**Work instruction**
In the post about not sleep training a baby, how many times in the night can the writer be up with Jasmine?

**Selected extract**
Why I won’t ‘sleep train’ my baby….Even though she doesn’t sleep.

It’s no secret that Jasmine is not a good sleeper, I can be up anywhere between 5-20 times in the night with her. A physical and emotional struggle, it’s no wonder sleep deprivation is used as a form of torture.

Five months down the line it’s improved very little and more often than not I see every hour. Yes it’s exhausting and frustrating, but even in my lowest moments at 3am, I couldn’t comprehend ‘sleep training’ Jasmine. I know that it works so well for lots of mums and this is just a post of my personal opinion, not judging others.

Sleep training can come by lots of different names, controlled crying or using the ‘cry it out’ method are among a few main ones. So letting them cry until they learn that it’s ‘bed time’ and eventually you win and they loose. But when you have listened to your baby cry themselves to sleep there’s no real winners are there? Normally the crying stops because they are too exhausted to carry on. Or some methods include going back in but not pick the baby up just ‘sssshhh-ing’ her and pat her tummy until she gets the message.

Again if this works for you then I’m not telling you how to parent your child, just my own stance and the truth is I find it quite heartbreaking.

**Material provided**
Simulation summary

With r2SCAN meta-GGA, we obtain for LuZr3In2 (space group P-3m1) (on the lattice of HfZr3In2) a density of states N(E) averaged over approximately E_F ± 0.2 eV of 0.834 states/eV per atom. With r2SCAN meta-GGA, we obtain for tetragonal AuNiP (space group P4/nmm, #129) a density of states N(E) averaged over approximately E_F ± 0.2 eV of 0.704 states/eV per atom, a direction-averaged ω_p of 5.663 eV, an in-plane Drude plasma frequency of 5.907 eV, an intraband plasma frequency ω_p (E ∥ c) of 5.140 eV, an orientationally averaged ρλ figure of merit of 8.501 10⁻¹⁶ Ω m² and a ρ_0λ within the basal plane of 8.240 10⁻¹⁶ Ω m². Calculations on trigonal Hf2TaSe4Te2 (space group P3m1, #156) with HSE06+D3(BJ) yield a density of states N(E) averaged over approximately E_F ± 0.2 eV of 0.297 states/eV per atom, a polycrystalline shear modulus in the Voigt-Reuss-Hill approximation of 32.56 GPa, a VRH-averaged elastic modulus E of 77.99 GPa, an elastic stiffness c11 of 113.6 GPa, an elastic stiffness c12 of 20.26 GPa and an elastic stiffness c13 of 16.20 GPa. With TPSS, we obtain for tetragonal Pt5Ag (space group P4/mmm, #123) a density of states N(E) averaged over approximately E_F ± 0.2 eV of 1.414 states/eV per atom. Calculations on Ba3Li2Zn (space group P4/mmm) with optB86b-vdW yield a density of states N(E) averaged over approximately E_F ± 0.2 eV of 1.165 states/eV per atom. Calculations on BaLaTe2 (space group R-3m) (+2% biaxial strain in the (0001) plane) with DFT-LDA yield a density of states N(E) averaged over approximately E_F ± 0.2 eV of 0.492 states/eV per atom, an average electron speed at the Fermi level of 5.408 10⁵ m/s, a strain energy E_s of 4.833 meV/atom and a ⟨σ_∥⟩ (tension positive) of 1.081 GPa. Calculations on hexagonal ScCu2Sn3 (space group P6/mmm, #191) (using the ScCu2Al3 cell parameters) with r²SCAN+SOC yield a density of states N(E) averaged over approximately E_F ± 0.2 eV of 0.423 states/eV per atom. Calculations on tetragonal Zn4Cu (space group I4/mmm, #139) (using the Pt4Cu cell parameters) with HSE06 hybrid DFT yield a density of states N(E) averaged over approximately E_F ± 0.2 eV of 0.262 states/eV per atom. Calculations on rhombohedral Mo3Co3Al2 (space group R32, #155) (pressurized to 4 GPa) with rev-vdW-DF2 yield a density of states N(E) averaged over approximately E_F ± 0.2 eV of 0.876 states/eV per atom. Calculations on tetragonal TiPtPdZn (space group I-4m2, #119) (using the ScPtPdZn cell parameters) with optB88-vdW yield a density of states N(E) averaged over approximately E_F ± 0.2 eV of 0.678 states/eV per atom and an average electron speed at the Fermi level of 2.170 10⁵ m/s. Calculations on CrS (space group P63/mmc) with DFT (PBEsol) (remark: not the ground state) yield a density of states N(E) averaged over approximately E_F ± 0.2 eV of 0.751 states/eV per atom, a spin polarisation of the electronic states near the Fermi level of 1.37 % and a maximum local spin moment of 2.187 μ_B. In experiments on CrS (C2/c), the ordered moment is 3.4 μB (for Cr, 77 K). With DFT (PBEsol), we obtain for rhombohedral MgSn4Se5 (space group R-3m, #166) ((0001)-plane biaxial strain: -0.5%) a density of states N(E) averaged over approximately E_F ± 0.2 eV of 0.046 states/eV per atom, a strain energy E_s of 0.340 meV/atom and a ⟨σ_∥⟩ (tension positive) of -0.377 GPa. Calculations on MnP-type nickel monogermanide (-1% uniaxial deformation along [001]) with HSEsol yield a density of states N(E) averaged over approximately E_F ± 0.2 eV of 0.184 states/eV per atom, a strain energy E_s of 0.559 meV/atom and a stress along the uniaxial loading direction (positive for tension) of -1.458 GPa. With r2SCAN meta-GGA, we obtain for trigonal CdIr2Sn2 (space group P-3m1, #164) (+3% (0001) biaxial strain, out-of-plane dimension fixed) a density of states N(E) averaged over approximately E_F ± 0.2 eV of 0.462 states/eV per atom and a ⟨σ_∥⟩ (tension positive) of 7.771 GPa. With HSE06 hybrid DFT, we obtain for orthorhombic Ta3TiC4 (space group Pmmm, #47) a density of states N(E) averaged over approximately E_F ± 0.2 eV of 0.271 states/eV per atom. With TM, we obtain for rhombohedral Lu2RuNi3 (space group R-3m, #166) (-3.6% (10-10) biaxial strain, out-of-plane dimension fixed) a density of states N(E) averaged over approximately E_F ± 0.2 eV of 0.859 states/eV per atom.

**Exercise output**
Anywhere between 5 and 20 times.